Tuesday, January 20, 2015

My Son Doesn't Like to Write

homeschooling, fine motor skills, reluctant writers
Do you have a reluctant writer?

Oh, I do, I DO!
And by reluctant writer I mean anything that involves picking up a writing implement.

Here are a few sneaky ideas that I have used to get my son to pick up a pen/pencil/other tool and improve his fine motor skills. Keeping in mind that the kids can type like a professional, I still want him to be able to write his name without being embarrassed by it.
  • Keep score when we are playing games.
  • Creating characters for upcoming games.
  • Writing the shopping list or chore list
  • Using tweezers.
  • Mazes
  • Crosswords and Word Finds
  • Sketching on graph paper
  • Draw over grey-lines pictures  (see below for example)
  • Sending postcards to family members and distant friends.
  • Writing a menu for dinner
  • Writing personal poetry or favorite poems out of books
  • Extremely silly writing prompts
  • Coloring mandalas
  • MadLibs@
  • Writing on Post-it@ notes or index cards
  • Writing creative and new answers to old jokes
  • Write short lists (5 movies I want to see, 5 of my favorite dinners)
  • Sentence expansion.
          I write a sentence like John is a boy.
          He adds to it:  John is a blond boy.
          I add to it:  John is an active, blond boy.
          He adds to it:  John is an active, blond boy who is hungry.
          I add to it:  and so on.
  • We do writing prompts together.
          ex.
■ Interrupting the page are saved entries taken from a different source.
Sn₃SSe₅, isolated sheet by HSE06 (remark: doubtful) => VBM depth below vacuum 6.72 eV
MnI₂, isolated sheet, keeping the MgI₂ lattice by r2SCAN => VBM depth below vacuum 5.81 eV
ZnCdTe₂ in R3m, no. 160 by HSE06@PBE => computed band gap 1.33 eV
InGaPAs in R3m by HSE06 => computed lowest direct bandgap 0.455 eV
erniggliite (Tl₂As₂SnS₆) by r2SCAN => electron effective mass m* 0.40 mₑ
δ′-NbN in P6₃/mmc, no. 194, biaxially strained by -1% in the (0001) plane by r2SCAN => average DOS within approximately ±0.2 eV of the Fermi level 0.166 states/eV per atom, Fermi-surface average of vF 4.494 10⁵ m/s, strain energy per atom 5.004 meV atom⁻¹, half-trace of the in-plane stress tensor (compression negative) -7.927 GPa
Zr₃SiO₈ in P4̄3m, no. 215, [110] axis strained uniaxially by +1.2% by r2SCAN (remark: doubtful) => orientationally averaged effective hole mass (harmonic average) 2.954 mₑ
tetragonal PbTiO3 in P4mm by PBEsol (remark: doubtful) => computed lowest direct bandgap 2.182 eV
In₂Zn₃Si₃N₈ in Pm, no. 6, [100] axis strained uniaxially by -1% by PBEsol (remark: doubtful) => orientationally averaged effective hole mass (harmonic average) 0.766 mₑ
Sn₈CuPd in C222, no. 21, uniaxially strained by +2.4% along [100], zero transverse strain by PBE (remark: doubtful) => strain energy per atom 2.730 meV atom⁻¹
Pb₃GeSSe₂Te, isolated sheet, uniaxial Δa/a0 = +1.5%, with a the shortest lattice vector by PBE (remark: doubtful) => CBM depth below vacuum 3.60 eV
La2TiScO6 in P4/mmm by PBE => crystallographic density Dx 5.978 g cm⁻³, average nearest-neighbour interatomic distance 2.150 Å, lattice parameter along the a axis 5.676 Å, lattice parameter c 4.023 Å, avg. NN distance at the Sc site (6 neighbors) 2.041 Å
hcp Y in P63/mmc by LDA => average DOS within approximately ±0.2 eV of the Fermi level 1.900 states/eV per atom, Fermi-surface average of vF 2.612 10⁵ m/s
MoWSe₃Te in P3m1, no. 156, [11̄00] axis strained uniaxially by -1.5% by rev-vdW-DF2 => lattice parameter along the a axis 3.324 Å, lattice parameter c 26.71 Å, crystallographic density Dx 8.295 g cm⁻³, average nearest-neighbour interatomic distance 2.567 Å, shortest W–X distance (X in the first shell) 2.539 Å, maximum distance from W to its first-shell neighbors 2.720 Å
Fe3Si in Fm-3m, at 20 GPa by WC => magnetic moment per atom 1.04 μB/atom; vs lab value: Fe3Si (D0_3, Fm-3m) at ambient pressure: saturation moment per atom 1.15 μB (polycrystal, 300 K, MPMS magnetometry)
Tl₅Cl₄I in P4/mmm, no. 123 by PBE => ΔEf -0.90 eV per atom
HfV3N4 in P4/mmm by SevenNet-l3i5 (machine-learned potential) => elastic constant C44 16.08 GPa, Poisson's ratio from the Hill-averaged bulk and shear moduli 0.429, longitudinal wave velocity of the polycrystalline aggregate 7.335 km s⁻¹, aggregate shear-wave velocity VS 2.593 km s⁻¹, Debye temperature from elastic constants 413.4 K
Sn₃Sb₄ in I4̄3d, no. 220, pressure: 20 GPa by PBEsol => average DOS within approximately ±0.4 eV of the Fermi level 0.518 states/eV per atom
Al₂GaIn₄P₇ in R3m, no. 160, [0001] axis strained uniaxially by -1% by PBEsol => volume 23.0 Å^3/atom
SrBi2SnO6 in R32 by PBE => orientationally averaged effective hole mass (harmonic average) 0.334 mₑ
Sn₂Te₂SeS in Pm, no. 6 by PBE => ΔEf -0.17 eV per atom
SnNbSi₄Ge₆ in C222, no. 21 by GFN1-xTB (tight binding) (remark: without LO-TO splitting) => highest optical phonon frequency at Γ 351 cm^-1
LaB₆ in Pm3̄m, no. 221, keeping the CaB₆ lattice by PBE => average DOS within approximately ±0.2 eV of the Fermi level 0.132 states/eV per atom, GH 131.2 GPa, polycrystalline Young's modulus (Hill) 315.8 GPa, elastic constant C11 478.1 GPa, elastic constant C12 27.06 GPa, elastic constant C44 89.83 GPa; vs lab value: unstrained LaB6 (CaB6 type, Pm-3m): Young's modulus 479 GPa; unstrained LaB6 (Pm-3m): C11 474 GPa (single crystal, 200 K, ultrasonic), C12 18.2 GPa (single crystal, 300 K, sound velocity), C44 90.1 GPa (single crystal, 300 K, sound velocity)
Sn₃NbS₈, isolated sheet, strained +0.5% along both in-plane axes by PBE => average nearest-neighbour interatomic distance 2.544 Å, distance between the outermost atomic planes 2.958 Å, shortest Nb–X distance (X in the first shell) 2.502 Å, maximum distance from Nb to its first-shell neighbors 2.502 Å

Describe the best afternoon possible.
          We both sit and write for 3-5 minutes, 
          then read answers aloud.
          I have books full of writing prompts.

The point is that this child does not like to pick up a pencil because he feels incredibly inadequate with handwriting. I make it a point to not correct (much) or editorialize (much) on what he has done. He actually enjoys the pages where I include a grey outline image and he draws over it, working on making long, comfortable lines.

Maybe it's shocking sounding that his handwriting is as bad as it is, but he can write a nice paragraph or two on the computer, so I'm OK with it at this point.

Do you any any other ideas, sneaky ones!, for getting a kid to pick up a pencil and actually use it?
Some Other Posts You Might Enjoy:

What if they Never Learn to Read?

Part Two:  What to do with Spelling Words
Mother of the Highly-Distractable-Child blog

Here's an example of the coloring sheet 
that I print out and have him write over the lines...

Don't judge me!


  1. Gotta admit I was quite 'strict' with handwrting to begin with years ago, making my son write out his letters etc on special paper. He would resist and get frustrated but he was fine with the computer. Now at age 10 I find that when we do work involving writing where he's not really engaged, his writing is kinda careless, with mixed case and higgedly piggeldy. But then when he asks us for something, like a new game, we make him write a kind of proposal ;) When he writes his proposals, or a note or something for a competition, guess what: his writing is lovely!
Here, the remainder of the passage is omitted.